I've already run into a problem, when core node was also a worker, and due to high-load k3s was very slow to response to kubectl commands.

That's why I don't want any of the system-important pods to run anywhere, but core. I've manage to even move system-upgrade-controller pod to core with complex:

spec:
  concurrency: 1
  cordon: true
  nodeSelector:
    matchExpressions:
      - key: node-role.kubernetes.io/control-plane
        operator: In
        values:
          - "true"

but I don't know, how to force this dns pod to run on main node.

shakibamoshiri commented 1 month ago
  1. make sure your coredns is up and running
  2. get the coredns service IP and test it (e.g. dig one.com @10.43.0.10
  3. make sure your machine firewall does not block k3s IPs (pod and services) check iptable and nft
  4. ping the k3s server flannel IP form each agent
  5. use wg show <INTERFACE> to see if interfaces have communicated
  6. enable How to see debug logs for WireGuard
  7. check ip route show to see if you have route for flannel , sometimes when the VPN (wg) is restarted but not k3s, then routes are gone and for recreate route restart k3s-agents or and them manually
  8. run tcpdump -qni any udp dst port 53 and check from agent nodes dig one.com @<YOUR_COREDNS_SVC_IP> and see tcpdump logs
github-actions[bot] commented 1 day ago

This repository uses a bot to automatically label issues which have not had any activity (commit/comment/label) for 45 days.
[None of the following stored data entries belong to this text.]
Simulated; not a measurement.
{"formula": "Gd6FeCl10", "space_group": "P-1", "property": "relaxed structure and formation energy", "method": {"name": "r²SCAN+rVV10", "program": "dft"}, "notes": ["A learned potential took the relaxation's first steps, and DFT finished it. No distortion of lower symmetry was looked for, except any that an order of spins or orbitals brings, so the crystal may be unstable against one.", "The hull is built from a list of measured and predicted phases of these elements, in the same method. Most of those were relaxed by a learned potential and then loosely by DFT, which in a few left the potential's cell as it was.", "In our tests the cohesive energies of 22 transition metals missed by 0.4 eV per atom on average, and a compound carries its elements' errors in proportion.", "A label such as Gd1 counts that element's sites, in the structure's order.", "Our list of phases has no other structure of this formula, so none was compared.", "Its gap is called direct or indirect in the zone of the magnetic cell, which is twice as large as the crystal's primitive cell and folds its bands.", "Without a U, the gap in r²SCAN+rVV10 of a compound with moments on an open d shell can be several times too narrow.", "r²SCAN+rVV10 can choose the wrong magnetic order, or give one to a crystal that really has none.", "r²SCAN puts the magnetic metals Cr, Fe and Co too low in energy beside many of their compounds, so this crystal's energy above the hull may be too high."], "structure": {"cell": {"a": 7.101, "b": 8.722, "c": 8.688, "alpha": 110.16, "beta": 97.35, "gamma": 107.43}, "sites": [["Gd", "2i", 0.0206, 0.6939, 0.8977], ["Gd", "2i", 0.1285, 0.0477, 0.7542], ["Gd", "2i", 0.3866, 0.1567, 0.2036], ["Fe", "1a", 0, 0, 0], ["Cl", "2i", 0.0954, 0.3723, 0.8309], ["Cl", "2i", 0.1857, 0.7294, 0.6334], ["Cl", "2i", 0.2598, 0.0812, 0.4622], ["Cl", "2i", 0.3743, 0.4774, 0.287], ["Cl", "2i", 0.4479, 0.8245, 0.0782]], "relaxed_in": "r²SCAN+rVV10", "before_relaxation": {"source": "a guess, made by putting other elements into another crystal's structure, and relaxing or resizing it with learned potentials", "space_group": "P-1", "cell": {"a": 7.15, "b": 8.854, "c": 8.883, "alpha": 109.34, "beta": 96.87, "gamma": 106.25}, "sites": [["Gd", "2i", 0.0304, 0.6958, 0.8965], ["Gd", "2i", 0.1356, 0.0549, 0.7584], ["Gd", "2i", 0.3645, 0.1442, 0.1937], ["Fe", "1a", 0, 0, 0], ["Cl", "2i", 0.1004, 0.3762, 0.843], ["Cl", "2i", 0.2114, 0.7482, 0.6482], ["Cl", "2i", 0.2416, 0.0817, 0.4563], ["Cl", "2i", 0.3496, 0.4614, 0.2865], ["Cl", "2i", 0.4509, 0.8246, 0.0744]]}}, "values": {"formation_energy_eV_per_atom": -2.143, "energy_above_hull_meV_per_atom": 3, "cohesive_energy_eV_per_atom": 4.72, "band_gap_eV": 0.5, "gap_is_direct": false, "least_direct_gap_eV": 0.53, "density_g_per_cm3": 4.83, "volume_Å3_per_atom": 27.39, "magnetic_order": "antiferromagnetic", "kind_of_order_is_decided_in_this_method": true, "net_moment_μB_per_formula_unit": 0.0, "dimensions_of_bonding": 3, "is_polar": false, "nearest_neighbours_Å": {"Gd–Fe": 2.54, "Gd–Cl": 2.67}, "neighbours": {"Gd1": "1 Fe at 2.56 Å, 5 Cl at 2.71 to 2.91 Å and 3 Gd (1 at 3.59, 1 at 3.63 and 1 at 3.64 Å)", "Gd2": "1 Fe at 2.54 Å, 5 Cl at 2.77 to 2.89 Å and 4 Gd at 3.59 to 3.75 Å", "Gd3": "5 Cl at 2.67 to 2.91 Å and 1 Fe at 2.72 Å", "Fe": "6 Gd (2 at 2.54, 2 at 2.56 and 2 at 2.72 Å) [octahedron]", "Cl1, Cl2 and Cl3": "3 Gd at 2.73 to 2.89 Å", "Cl4": "2 Gd at 2.67 and 2.71 Å (85° apart)", "Cl5": "4 Gd (1 at 2.86, 1 at 2.88 and 2 at 2.91 Å)"}, "lowest_mixture_of_other_formulas": [{"formula": "Gd2Cl3", "space_group": "C2/m", "share_of_atoms": 0.588, "formation_energy_eV_per_atom": -2.192, "structure_is_from": "the Materials Project"}, {"formula": "GdCl2", "space_group": "R3m", "share_of_atoms": 0.353, "formation_energy_eV_per_atom": -2.429, "structure_is_from": "Alexandria"}, {"formula": "Fe", "share_of_atoms": 0.059}], "energy_above_that_mixture_meV_per_atom": 3}, "notes_on_the_results": {"notes": ["Through its 5 Cl, Gd1 shares edges with 2 Gd, and corners with 6 Gd (Gd–Cl–Gd 81 to 178°). Through its 5 Cl, Gd2 shares edges with 2 Gd, and corners with 7 Gd (Gd–Cl–Gd 81 to 178°). Through its 5 Cl, Gd3 shares edges with 3 Gd, and corners with 5 Gd (Gd–Cl–Gd 82 to 173°). That count leaves out Fe.", "The formation energy is relative to ferromagnetic hcp Gd, ferromagnetic bcc Fe and Cl₂ molecules."], "on_the_method": {"known_error": "On compounds with a large volume per atom in our tests, it missed measured formation enthalpies by 0.06 eV per atom and volumes by 1.7% on average. Its competing phases and elements may have used any of our builds. Put on one zero, their energies agreed within 0.13 meV per atom in nine of ten, but about one magnetic run in fifty ended in another state."}}, "run_times": {"relaxation_and_ground_state": ["The learned potential PET-OMat, first guess at the structure, which DFT may not use (17 atoms): 13 s on 4 vCPUs (AMD EPYC).", "r²SCAN+rVV10 single point, 21 runs (spin-polarised): from 52 s (17 atoms, 36 k-points, light settings) to 2.7 min (34 atoms, 24 k-points, light settings) on 16 vCPUs, summing to 36 min.", "r²SCAN+rVV10 relaxation, 2 runs (17 atoms, 36 k-points, spin-polarised): 39 s (2 steps) and 79 s (7 steps) on 16 vCPUs (Intel Xeon).", "r²SCAN+rVV10 single point, 47 runs (spin-polarised): from 17 s (17 atoms, 36 k-points, light settings) to 1.8 min (17 atoms, 128 k-points) on 16 vCPUs, summing to 26 min.", "r²SCAN+rVV10 relaxation (17 atoms, 36 k-points, spin-polarised, 9 steps): 11 min on 16 vCPUs (Intel Xeon).", "r²SCAN+rVV10 single point with band energies, 2 runs (34 atoms, 60 k-points, spin-polarised): 78 s (bands at 15 k-points) and 3.1 min (bands at 106 k-points) on 16 vCPUs (Intel Xeon).", "Together these used 21 vCPU-hours."]}}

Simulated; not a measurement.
{"formula": "RbLiCoI4", "space_group": "P2_1/m", "property": "relaxed structure and formation energy", "method": {"name": "r²SCAN+U+rVV10 (U = 2.3 eV on Co)", "program": "our DFT code", "known_error": "On oxides and halides with a U in our tests, it missed measured formation enthalpies by 0.03 eV per atom and volumes by 2% on average. Its competing phases and elements may have used any of our builds. Put on one zero, their energies agreed within 0.13 meV per atom in nine of ten, but about one magnetic run in fifty ended in another state."}, "notes": ["The values with spin–orbit coupling rest on a further run, with no atom moved and the spins started along c. All the others leave it out. In our tests on six compounds, our DFT code and VASP differed by 0.01 eV per atom on average in the coupling's effect on the formation energy.", "The hull is built from a list of measured and predicted phases of these elements, in the same method. Most of those were relaxed by a learned potential and then loosely by DFT, which in a few left the potential's cell as it was.", "The energies of the metals with a U, and of O₂, F₂ and Cl₂, each have a shift that is fitted to measured formation enthalpies.", "A label such as I1 counts that element's sites, in the structure's order.", "The formation energy is relative to bcc Rb, bcc Li, Co's fitted energy and solid I₂.", "Our list of phases has no other structure of this formula, so none was compared.", "In our tests on five chlorides and bromides, the gap in r²SCAN with a U was up to 1.5 eV too narrow.", "r²SCAN+U+rVV10 can choose the wrong magnetic order, or give one to a crystal that really has none."], "caution": "Some of these results are doubtful; see the notes after them.", "values": {"formation_energy_eV_per_atom": -0.982, "energy_above_hull_meV_per_atom": 31, "band_gap_eV": 2.04, "gap_is_direct": false, "least_direct_gap_eV": 2.06, "density_g_per_cm3": 4.22, "volume_Å3_per_atom": 37.03, "magnetic_order": "antiferromagnetic", "kind_of_order_is_decided_in_this_method": true, "net_moment_μB_per_formula_unit": 0.0, "formation_energy_with_spin_orbit_eV_per_atom": -0.967, "band_gap_with_spin_orbit_eV": 1.94, "dimensions_of_bonding": 3, "is_polar": false, "nearest_neighbours_Å": {"Co–I": 2.59, "Li–I": 2.76, "Rb–I": 3.67}, "neighbours": {"Rb": "9 I at 3.67 to 4.08 Å", "Li": "5 I (1 at 2.76, 2 at 2.99 and 2 at 3.02 Å) [distorted LiI₅ square pyramid]", "Co": "4 I (2 at 2.59 and 2 at 2.63 Å) [CoI₄ tetrahedron, angles 98 to 115°]", "I1": "1 Co at 2.59 Å and 4 Rb (1 at 3.67, 1 at 3.83 and 2 at 4.08 Å)", "I2": "1 Co at 2.59 Å, 1 Li at 2.76 Å and 1 Rb at 3.69 Å", "I3": "1 Co at 2.63 Å, 2 Li at 2.99 and 3.02 Å and 2 Rb at 3.86 and 3.91 Å"}, "shortest_distances_of_other_pairs_Å": {"Li–Co": 3.36}, "lowest_mixture_of_other_formulas": [{"formula": "Rb2CoI4", "space_group": "P2_1/m", "share_of_atoms": 0.5, "formation_energy_eV_per_atom": -1.127, "structure_is_from": "the Materials Project"}, {"formula": "LiI", "space_group": "Fm-3m", "share_of_atoms": 0.286, "formation_energy_eV_per_atom": -1.365, "structure_is_from": "the Materials Project"}, {"formula": "CoI2", "space_group": "P-3m1", "share_of_atoms": 0.214, "formation_energy_eV_per_atom": -0.276, "structure_is_from": "the Materials Project"}], "energy_above_that_mixture_meV_per_atom": 31}, "structure": {"cell": {"a": 6.841, "b": 8.013, "c": 9.842, "beta": 106.05}, "sites": [["Rb", "2e", 0.2694, 0.25, 0.4326], ["Li", "2e", 0.3562, 0.25, 0.9932], ["Co", "2e", 0.7086, 0.25, 0.8143], ["I", "2e", 0.8465, 0.25, 0.5943], ["I", "2e", 0.9859, 0.25, 0.0541], ["I", "4f", 0.4479, 0.003, 0.7878]], "relaxed_in": "r²SCAN+U+rVV10 (U = 2.3 eV on Co)", "before_relaxation": {"source": "a calculated one from the Alexandria database", "space_group": "P2_1/m", "cell": {"a": 6.505, "b": 8.214, "c": 10.798, "beta": 107.26}, "sites": [["Rb", "2e", 0.1882, 0.25, 0.3724], ["Li", "2e", 0.3985, 0.25, 0.9927], ["Co", "2e", 0.6648, 0.25, 0.7908], ["I", "2e", 0.7722, 0.25, 0.5804], ["I", "2e", 0.9745, 0.25, 0.002], ["I", "4f", 0.423, 0.0007, 0.796]]}}, "notes_on_the_results": {"notes": ["DFT reaches this structure both by itself and after a learned potential has taken the relaxation's first steps. No distortion of lower symmetry was looked for, except any that an order of spins or orbitals brings, so the crystal may be unstable against one.", "The crystal's relaxation moved far from the starting structure.", "Through its 5 I, Li shares edges with 2 Li and 1 Co, and corners with 3 Co. Through its 4 I, Co shares an edge with 1 Li, and corners with 3 Li. That count leaves out Rb.", "Occupations of the d shells' natural orbitals, out of 1 for each spin, with U = 2.3 eV on Co: Co, majority 1.00 × 5 and minority 0.99 × 2, 0.14 × 2, 0.12.", "The electrons with a U may settle in several states, and this is the lowest that a search found in this cell.", "The band gap is indirect, from the zone-boundary point k = (0, 0, 0.5) to the zone-boundary point k = (0.5, 0, −0.5). The least direct gap lies at the zone-boundary point k = (0, 0, 0.5). Here k is in the reciprocal axes of the conventional cell."]}, "run_times": {"relaxation_and_ground_state": ["The learned potential PET-OMat, first guess at the structure, which DFT may not use (14 atoms): 11 s on 4 vCPUs (Intel Xeon).", "Our DFT code, r²SCAN+U+rVV10 single point, 37 runs (spin-polarised): from 9 s (14 atoms, 24 k-points) to 45 s (28 atoms, 20 k-points, light settings) on 16 vCPUs, summing to 12 min.", "Our DFT code, r²SCAN+U+rVV10 single point, 18 runs (14 atoms, light settings): from 16 s (12 k-points) to 42 s (12 k-points, spin-polarised) on 4 vCPUs (Intel Xeon), summing to 9.6 min.", "Our DFT code, r²SCAN+U+rVV10 search for the lowest filling of the orbitals, 4 runs (14 atoms, 6 k-points, spin-polarised, light settings): 75 s to 4.6 min each on 4 vCPUs (Intel Xeon), summing to 11 min.", "Our DFT code, r²SCAN+U+rVV10 relaxation, 12 runs (14 atoms, spin-polarised): from 15 s (12 k-points, 2 steps) to 2.0 min (24 k-points, 10 steps) on 16 vCPUs (Intel Xeon), summing to 9.6 min.", "Our DFT code, r²SCAN+U+rVV10 single point with band energies, 3 runs (14 atoms, spin-polarised): from 16 s (12 k-points, bands at 12 k-points) to 87 s (72 k-points, bands at 88 k-points) on 16 vCPUs, summing to 3.0 min.", "Our DFT code, r²SCAN+U+rVV10+SOC single point with band energies (14 atoms, 12 k-points, bands at 12 k-points): 54 s on 16 vCPUs (Intel Xeon).", "Together these used 8.2 vCPU-hours."]}}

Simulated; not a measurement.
{"molecule": "HfCl4(OH2)", "what": "The cross section and rate for the ionisation of aquatetrachlorohafnium by electrons, with its polarisability, in the gas", "formula": "H2Cl4HfO", "ligands": {"OH2": "aqua"}, "about": "Each species is calculated as one molecule in vacuum, in its lowest form found. Molecules are chosen to fill series, and some have never been made.", "series": ["The ions of MCl4(OH2), in the gas", "The ions of Hf(OH2)X4, in the gas", "The ions of HfCl4L (L neutral), in the gas"], "method": {"structure": "The lowest form found of the neutral, a singlet, from starts that the learned potential OrbMol-v2 proposed. It was relaxed in ωB97X-D3(BJ), in PySCF.", "cross_section": "The binary-encounter-Bethe (BEB) model of Kim and Rudd (Phys. Rev. A 50, 3954), a formula with no fitted constant, on the binding and kinetic energies of Hartree–Fock orbitals from PySCF 2.15.1. Those are in def2-TZVP. The highest level is moved to ωB97M-V's vertical ionisation energy, and the others keep Hartree–Fock's, which are often too deep. The rates depend strongly on those levels, so they're rougher than the peak. It's the total over all the ions that a collision gives, but leaves out excitation followed by autoionisation. Atoms beyond Ne have that basis uncontracted, and SBKJC core potentials, after Huo and Kim (Chem. Phys. Lett. 319, 576). Ionisation from those cores is left out. With a transition metal, Hartree–Fock can settle in another electronic state than DFT's, which wasn't tested for here. Where a repeat of such a molecule found another state, the peak moved by up to 14%.", "dipole_and_polarisability": "ωB97M-V without its VV10 term, in PySCF, with all electrons in x2c-TZVPPall and diffuse functions. The polarisability is the electronic part alone, from the dipole in small static fields."}, "checks_against_measurements": ["On 1 measured peak cross section of a transition metal's compound, BEB is off by 0.30 Å² (2.0%), but that is too few to judge.", "The rates, and the cross sections away from the peak, aren't checked.", "On 16 measured polarisabilities (of hydrides, halides, three metallocenes and OsO4), ωB97M-V is off by a mean of 0.31 Å³ (3.6%), which passes the limit of 6% that was set beforehand, as do its trends. It had no case like this one, so this counts as unchecked."], "vertical_ionisation_energy_eV": {"ωB97M-V": 11.28, "PBE0-D3(BJ)": 10.84, "r²SCAN-D4": 10.54, "B2GP-PLYP-D3(BJ)": 11.25}, "Hartree–Fock_orbitals_[binding_eV,kinetic_eV,electrons]": [[12.2, 24.1, 4, "moved to the ionisation energy"], [12.6, 23.2, 2], [12.9, 25.1, 2], [13.3, 22.8, 4], [13.6, 22.1, 4], [14.1, 25.6, 6], [14.9, 23.9, 2], [17.3, 58.3, 2], [19.5, 55.3, 2], [22.6, 49.2, 2], [29.2, 16.0, 6], [29.7, 14.6, 2], [39.6, 71.9, 2], [47.3, 43.1, 6], [84.0, 33.2, 2], [562.4, 794.3, 2]], "BEB_cross_section_Å²": {"12 eV": 0.165, "15 eV": 1.91, "20 eV": 6.33, "30 eV": 12.1, "50 eV": 16.8, "70 eV": 17.8, "100 eV": 17.3, "200 eV": 13.6, "500 eV": 7.96, "1000 eV": 4.81}, "its_peak": {"eV": 74, "Å²": 17.8}, "BEB_rate_coefficient_for_Maxwellian_electrons_m³_per_s": {"kT = 2 eV": {"value": 2.5e-16, "with_the_methods'_highest_and_lowest_ionisation_energies": [2.5e-16, 3.3e-16]}, "kT = 3 eV": {"value": 2.7e-15, "with_the_methods'_highest_and_lowest_ionisation_energies": [2.7e-15, 3.1e-15]}, "kT = 5 eV": {"value": 2.1e-14, "with_the_methods'_highest_and_lowest_ionisation_energies": [2.1e-14, 2.3e-14]}, "kT = 10 eV": {"value": 1.2e-13, "with_the_methods'_highest_and_lowest_ionisation_energies": [1.2e-13, 1.2e-13]}}, "in_ωB97M-V": {"dipole_moment_D": 4.71, "mean_polarisability_Å³": 15.3}, "atoms_in_ωB97X-D3(BJ)_Å": "Hf 0.000 0.000 0.000; Cl -0.113 1.615 -1.721; Cl -1.923 -0.922 1.020; Cl 0.644 1.409 1.737; Cl 1.833 -1.428 -0.131; O -0.923 -1.257 -1.761; H -1.730 -1.739 -1.547; H -1.050 -0.783 -2.592", "run_times": ["ωB97X-D3(BJ) relaxations of a neutral species, with its vibrations, and its single points in four functionals and with spin–orbit coupling, and its ions at that structure, its Hartree–Fock orbitals and its dipole in small fields, in PySCF (8 atoms): 1,473 s on 8 vCPUs (AMD EPYC)."]}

This helps us manage the community issues better. If the issue is still relevant, please add a comment to the issue so the bot can remove the label and we know it is still valid. If it is no longer relevant (or possibly fixed in the latest release), the bot will automatically close the issue in 14 days. Thank you for your contributions.